Jamie, thanks for feedback!

On Thu, 2009-04-16 at 22:34 +0100, Jamie Lokier wrote:
> > 1. eraseblock
> > 2. Min. I/O unit size, which is mtd->writesize in MTD, and
> > ubi->min_io_size in UBI. This corresponds to NAND page, and 1 byte in
> > NOR.
> 
> I guess 1 byte in NOR because you can overwrite a word to set the other byte?
> Logically min_io_size should be 1 bit :-)
> 
> > 3. There are also sub-pages in case of NAND, but I consider them as a
> > kind of hack. UBI does not expose information about them, and UBIFS does
> > not use them.
> 
> UBI FAQ (http://www.linux-mtd.infradead.org/faq/ubi.html#L_find_min_io_size)
> 
>     UBI: physical eraseblock size:   131072 bytes (128 KiB)
>     UBI: logical eraseblock size:    129024 bytes
>     UBI: smallest flash I/O unit:    2048
>     UBI: sub-page size:              512
> 
>     Note, if sup-page size was not printed, the flash is not NAND
>     flash or NAND flash which does not have sub-pages.
> 
> UBI does not expose information about sub-pages?
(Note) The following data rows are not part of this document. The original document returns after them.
First-principles data

reduced-density amorphous InGaZnO₄ (ρ = 5.24 g cm⁻³), Zn atom (bonded to 4 O; 3.46 Å from the defect) at an O vacancy (charge +2; the missing O was bonded to 1 In and 2 Ga; nearest metals Ga at 1.9 Å, Ga at 2.0 Å, In at 2.6 Å, In at 3.0 Å and Zn at 3.5 Å) / LAK on r2SCAN geometries (remark: such values missed their lab check; a learned potential made the glass) / ⁶⁷Zn quadrupolar coupling constant C_Q -42.2 MHz
β-Si₃N₄(0001) surface terminated with 6.0 NH₂ and 6.0 NH per nm², band of the N-H stretch of weakly hydrogen-bonded NH2 bonded to Hf and Si (one mode per cell) at the reacting site before the step N-HfCl3* + NH3 → N-HfCl2(NH2)* + HCl (earlier: HfCl4 binds at N-H and loses Cl as HCl), 1.5 nm² surface cell / DFT (PBEsol) (remark: not checked against measurements) / surface-normal component of the infrared intensity per cell 43 km/mol
gas-phase DEA reaction MoF₅Cl + e⁻ → MoF₄Cl + F⁻ / CCSD(T)//ωB97X-D3(BJ) (remark: not checked against measurements; some of this molecule's thresholds have a large triples correction) / thermodynamic threshold (T = 0 K) 0.05 eV
amorphous indium gallium zinc oxide with an atomic ratio of In:Ga:Zn = 1:3:2, In atom (bonded to 5 O at 2.09 to 2.30 Å), quenched sample no. 3, free of defects / r2SCAN with semicore states (remark: such values missed their lab check, which had only other elements; a learned potential made the glass; the sign means little, as η is near 1) / ¹¹⁵In C_Q 201 MHz
bare RuAl(110), I atom (in I3Ti; bonded to Ti, and to 2 Ru of the surface; one of 2 alike) of reacted TiI4 (split into I3Ti (on Al and Ru) and I (on Al and Ru)), coverage 1.00 per nm² / r2SCAN on r2SCAN+rVV10 geometries (remark: other products may be lower) / ground-state Bader charge of I -0.42 e / net Bader charge of the core-ionized iodine atom, core-hole charge included -0.03 e / ΔN_Bader of the adsorbate (core-hole state minus ground state, overestimates charge transfer) 0.76
two-atom system of uncharged H and Ir in free space, putative electronic ground state / scalar-relativistic r2SCAN / energy separation of the two lowest-lying electronic configurations found at an internuclear distance of 0.07 Å 0.33 eV / energy separation of the two lowest-lying electronic configurations found at an internuclear distance of 0.1 Å 0.38 eV / energy separation of the two lowest-lying electronic configurations found at an internuclear distance of 0.125 Å 0.15 eV / energy separation of the two lowest-lying electronic configurations found at an internuclear distance of 0.15 Å 0.49 eV / energy separation of the two lowest-lying electronic configurations found at an internuclear distance of 0.2 Å 0.59 eV / energy separation of the two lowest-lying electronic configurations found at an internuclear distance of 0.25 Å 0.18 eV
formation of cyclo[CH₂CH₂CH₂CH₂CH₂CH₂CHCH]* and H* from cyclo[CH₂CH₂CH₂CH₂CH₂CH₂CH₂CH]* on the Si termination of IrSi(011) (lattice constants b < a < c) / harmonic transition-state theory on r2SCAN+rVV10//rev-vdW-DF2 (remark: the same calculation in rev-vdW-DF2 missed its lab check on barriers) / decadic logarithm of the forward rate coefficient in s⁻¹ at 200 °C 4.1 / decadic logarithm of the forward rate coefficient in s⁻¹ at 300 °C 5.7 / decadic logarithm of the forward rate coefficient in s⁻¹ at 400 °C 6.8 / log10(k_rev/s⁻¹) at 300 °C, per site at unit coverages 5.7
gaseous α-terpinene, name: 1-isopropyl-4-methyl-1,3-cyclohexadiene / binary-encounter-Bethe (BEB) theory on Hartree-Fock orbitals with an ωB97M-V threshold (remark: not checked against measurements) / total electron-impact ionization cross section Q_ion(8 eV) 0.123 Å² / total electron-impact ionization cross section Q_ion(10 eV) 0.665 Å² / total electron-impact ionization cross section Q_ion(12 eV) 1.27 Å² / total electron-impact ionization cross section Q_ion(15 eV) 3.17 Å² / total electron-impact ionization cross section Q_ion(20 eV) 8.26 Å² / total electron-impact ionization cross section Q_ion(30 eV) 16.0 Å²
gaseous BFBr2, name: dibromofluoroborane / ωB97M-V//ωB97X-D3(BJ) / B 2p AO contribution to the excess-electron MO (optimized anion) 34 % / B 2s AO contribution to the excess-electron MO (optimized anion) 24 % / Br 4p AO contribution to the excess-electron MO (optimized anion) 24 % / F 2p AO contribution to the excess-electron MO (optimized anion) 6 % / contribution from outside the free atoms' occupied shells to the extra electron's orbital in the optimised anion 12 % / RMS radius of the excess-electron orbital in the relaxed anion 1.9 Å
RuHCl(CO)₃* + H* → RuCl(CO)₃* + H₂* on Ru(0001) / RPBE//rev-vdW-DF2 (remark: a ligand is bound by another atom than usual; only an estimate, as no saddle converged) / ΔE‡ from the separately adsorbed reactants 0.79 eV
amorphous indium gallium zinc oxide with an atomic ratio of In:Ga:Zn = 1:3:6, O atom (bonded to 4 Zn; 3.21 Å from the defect) at interstitial H (charge +1; as a hydroxyl; nearest metals Zn at 2.2 Å, Zn at 2.4 Å, Zn at 2.4 Å, Ga at 2.6 Å and Zn at 2.8 Å) / r2SCAN meta-GGA (remark: not checked against measurements; a learned potential made the glass; includes a lasting rearrangement of the glass; without the cell's charged background, about 0.2 eV higher per unit of positive charge; with the core hole its sign may differ) / initial-state ΔBE(O 1s) vs. the O mean in the defect-free film 0.01 eV / change in the atom's initial-state O 1s binding energy on introducing the defect -0.15 eV
monoclinic HfO2 [P21/c], Os on Hf's site, net spin 2 μB at charge +2 and 3 μB at charge +1 / HSE06 hybrid DFT (remark: a lower electronic state was found; the host also self-traps holes; such energies were too low in their lab check) / vertical hole photoionization energy of the defect in charge state +2 3.06 eV
P/Co(0001) (single adatom) / transition-state theory on RPBE (remark: the same calculation in r2SCAN+rVV10 missed its lab check on barriers; only a scale, as the barrier is under 3 kT) / Γ_hop per path in the easiest direction at 400 °C 3.9e+11 s⁻¹
bare C54-TiSi2(001), Ga atom (bonded to 3 C, and to Si and Ti of the surface) of intact adsorbed GaEt3, coverage 0.64 per nm² / r2SCAN+rVV10 (remark: the thin slab distorts; the surface is metastable, as it has a lower form; at best metastable, as a reacted form is lower) / shortest Ga–C bond length 2.01 Å / length of the longest gallium–carbon bond 2.09 Å / distance from adsorbate Ga to the bonded surface Si atom 2.50 Å / distance from adsorbate Ga to the bonded surface Ti atom 2.92 Å / z coordinate relative to the highest non-hydrogen atom of the slab without adsorbate 2.4 Å
a-Al₂O₃ (7.2 F/nm²), N atom (bonded to 3 Si, and to Al of the surface) of intact adsorbed trisilylamine, coverage 0.90 × 10¹⁴ cm⁻² / r2SCAN+rVV10 (remark: one small patch, and a learned potential made the glass; the surface is metastable, as it has a lower form) / shortest N–Si bond length 1.81 Å / length of the longest nitrogen–silicon bond 1.83 Å / distance from adsorbate N to the bonded surface Al atom 2.05 Å / z coordinate relative to the highest non-hydrogen atom of the slab without adsorbate 0.4 Å
N₂* cracking to 2 atomic N* on a RhAl(110) slab with an Al/Rh mixed termination / harmonic transition-state theory on RPBE//rev-vdW-DF2 (remark: a much lower path may exist) / decadic logarithm of the forward rate coefficient in s⁻¹ at 200 °C -26.0 / decadic logarithm of the forward rate coefficient in s⁻¹ at 300 °C -19.4 / decadic logarithm of the forward rate coefficient in s⁻¹ at 400 °C -14.8 / log10(k_rev/s⁻¹) at 300 °C, per site at unit coverages -6.8 / log10 of the probability of reaction per surface impingement from the gas at 300 °C -33.7
gas-phase reaction P(OiPr)3 + NH3 → P(NH2)(OiPr)2 + iPrOH / ωB97M-V//PBE0-D3(BJ) (remark: not checked against measurements) / molar enthalpy of reaction, Δ_rH_m, at 298 K 43.1 kJ/mol / reaction free energy at 298 K and 1 bar 32 kJ/mol / reaction free energy at 500 K and 1 bar 21 kJ/mol / reaction free energy at 700 K and 1 bar 10 kJ/mol
amorphous SiO₂ surface with an OH density of 4.1 nm⁻², reaction O-H* + SiHCl3 → O-SiHCl2* + HCl, surface cell area 1.45 nm², p = 10 Pa / transition-state theory on rev-vdW-DF2//r2SCAN+rVV10 (remark: not checked against measurements; one patch of a glass that a learned potential made; the reference surface relaxed to a lower form; the slab has a lower form) / Arrhenius activation energy for desorption of the gaseous product at 250 °C 0.28 eV / log10 of the rate coefficient for desorption of the gaseous product in s⁻¹ at 250 °C 12.7
amorphous In-Ga-Zn oxide (In:Ga:Zn = 2:2:1), O atom (bonded to 3 In at 2.13 to 2.29 Å), defect-free, quenched sample 8 / HSE06 on r2SCAN geometries (remark: such values missed their lab check; a learned potential made the glass) / ¹⁷O quadrupole coupling C_Q (eQV_zz/h) 4.23 MHz
(110) rs-MgO/rs-BeO SL, alternating 1 and 1 cation planes, zero stress, space group P21 / DD-PBE0 on r2SCAN+rVV10 geometries (remark: not checked against measurements; the rock-salt cell is probably only metastable) / calculated band-gap energy 8.21 eV
HfZrO4 [Pc], Cu on Hf's site, net spin 2 μB at charge -1 and 1 μB at charge -2 / HSE06 hybrid DFT / mass-weighted lattice relaxation ΔQ between the -1 and -2 charge states 1.94 amu^½ Å / largest shift in atomic position between the relaxed -1 and -2 charge states 0.23 Å
zinc-blende SiGe [F-43m], Pt on Si's site, an ordered alloy, net spin 1 μB at charge -1 and 0 μB at charge -2 / DD-r2SCAN (remark: the same atoms are lower as another defect; the spin is unsure) / mass-weighted lattice relaxation ΔQ between the -1 and -2 charge states 3.08 amu^½ Å / largest shift in atomic position between the relaxed -1 and -2 charge states 0.15 Å
gas-phase reaction BMe(NMe2)2 → BMe(NMe2) + NMe2 / a collision-limit estimate on PBE0-D3(BJ) (remark: not checked against measurements) / upper bound on log10(k∞/s⁻¹) at 200 °C -27.7 / upper bound on log10(k∞/s⁻¹) at 300 °C -19.4 / upper bound on log10(k∞/s⁻¹) at 400 °C -13.6
antipolar Pbca-Hf₀.₅Zr₀.₅O₂ with 12.5% of the host cations replaced by scandium and 3.12% of the oxygen sites left vacant to compensate, σ = 0, single SQS configuration, Hf₁₄Zr₁₄Sc₄O₆₂ / DFT-LDA (remark: not checked against measurements) / energy difference from the polar Pca2_1 phase, E − E(Pca2_1) -2.5 meV per formula unit
Mo(CH3)Br3 adsorbed on Mo(110) / rev-vdW-DF2 (remark: this method missed its lab check; some starts fell apart, so it may be short-lived) / formation energy (reference phases: Mo(s), HBr(g), CH₄(g), H₂(g)) -5.02 eV
amorphous MoO₃, OH coverage 4.1 nm⁻² (native MoOx model), pyridine adsorbed, surface cell area 1.46 nm², p = 10 Pa / transition-state theory on r2SCAN+rVV10 (remark: not checked against measurements; one patch of a glass that a learned potential made) / log10 of the equilibrium fractional coverage of the molecular (non-dissociated) precursor state at 250 °C, ignoring its reactions -5.7
defect-free In-O bonding site near the interface of an a-SiO₂ film on a-InGaZnO₄ (model 2), 0.2 Å into the amorphous SiO2 from interface 2, total charge 0, reaction: In-O + H2O → In-OH + H-O / r2SCAN+rVV10 + transition-state theory with a kT/h prefactor (remark: one path at one site in one model; the bonds that change differ from those named; not checked against measurements) / log10 kr (s⁻¹, ZPE-corrected, T = 125 °C) 6.3 / log10 kr (s⁻¹, ZPE-corrected, T = 400 °C) 9.2
niobium tin carbide MAX phase, after r2SCAN structural relaxation / r2SCAN + Boltzmann transport with a constant mean free path (remark: this method missed its lab check) / apparent carrier concentration from the magnitude of the mean Hall coefficient at 295 K 3.07 ×10²² cm⁻³ / Hall mobility per nm of mean free path at 295 K 1.76 cm2/V·s
C₅H₆N⁺ = C₅H₅N + H⁺ in aqueous solution, ligand, in any protonation state: pyridine / ωB97M-V/SMD//B3LYP-D4 with no outer waters and a literature proton hydration energy (remark: this method missed its lab check; the method's mean absolute error on like measurements is 3.0 log units) / dissociation constant (pKa, 25 °C) 3.0 / standard Gibbs free energy change for the reaction at 25 °C 17.0 kJ/mol
RuO₄/Cu(111), clean surface, molecular adsorption, coverage 1.14 nm⁻² / r2SCAN+rVV10 / deformation energy of the surface 0.26 eV / adsorbate deformation energy 4.02 eV / interaction energy of adsorbate and substrate frozen in their adsorbed geometries -7.90 eV / adsorption energy contribution from nonlocal vdW correlation -0.46 eV / adsorption ΔZPE -0.03 eV / harmonic wavenumber of the highest-frequency adsorbate mode 981 1/cm
homogeneous gas reaction SiH₂(CH₃)₂ + OH → SiH₂(CH₂)(CH₃) + H₂O (abstraction route) / transition-state theory with Eckart tunneling on r2SCAN-D4//ωB97X-D3(BJ) / log10 k_HPL at 100 °C (k in cm³/molecule/s) -9.6 / log10 k_HPL at 200 °C (k in cm³/molecule/s) -10.0 / log10 k_HPL at 300 °C (k in cm³/molecule/s) -10.3 / log10 k_HPL at 400 °C (k in cm³/molecule/s) -10.5
the gas-phase dissociative electron attachment e⁻ + TeOBr2 → TeBr2⁻ + O / CCSD(T)//ωB97X-D3(BJ) (remark: not checked against measurements) / thermodynamic threshold (T = 0 K) 0.94 eV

It prints about them, just for info. But the UBI "front-ent" API
does not contain sub-page info.

> Googling for "NAND sub-page" didn't help explain them much.  Can you
> recommend a URL, just so I can understand NAND sub-pages?

There is info at the MTD web site. But for your convenience, I've
also added this:

http://www.linux-mtd.infradead.org/faq/ubi.html#L_subpage

> > Now obviously, we need to extend this model. I would suggest to
> > introduce a notion of "max. I/O size". It would be:
> > 
> > 1. 64-bytes in case of Eric's NOR. This would be taken from CFI info.
> > 2. If we ever have a striping layer, which can interleave between 2 or
> >    more chips, then max. I/O size will be N * ubi->min_io_size.
> > 
> > Thoughts?
> 
> 0. It's more accurate to call it "max parallel write size".
>    That NOR chip has a read page size too, which is different :-)
> 
> 1. Alignment, or can we assume alignment is the same as its size?

Yes, I think so.

> 2. If striping uses larger stripes (the same way as RAID uses 1MB
>    stripes instead of 1 sector stripes), then this value needs to be
>    max(N * strip_size, N * ubi->min_io_size), because the chip block
>    writes done in parallel are not contiguous in the combined MTD.

OK.

> 
> 3. 2 assumes that striping works like this:
> 
>        Start write at offset P to chip 0, chip 1, chip 2, chip 3.
>        Wait for _all_ chips to finish.
>        Start write at offset P+block_size to chip 0, chip 1, chip 2, chip 3.
>        Wait for _all_ chips to finish.
>        etc.

Right.

>    But if striping is implemented in a more relaxed way to get higher
>    performance, it will do this:
> 
>        Start write at offset P to chip 0, chip 1, chip 2, chip 3.
>        Wait for any chip to finish.
>        Start write at offset P+block_size on the chip which finished.
>        Wait for any chip to finish.
>        Start write at next block on the chip which finished.
>        Wait for any chip to finish.
>        etc.

Yeah...

>    That makes the range of parallel writes, and so
>    corruption-on-power-loss, even larger than max(N * strip_size, N *
>    block_size).  The range is as large as the whole write, if one chip
>    is writing much faster than the others, so it cannot be represented
>    by a small number.

Then I guess we should just introduce mtd->max_corruption ? This would
mean maximum amount of bytes corruption may span in vase of power cuts?

-- 
Best regards,
Artem Bityutskiy (Битюцкий Артём)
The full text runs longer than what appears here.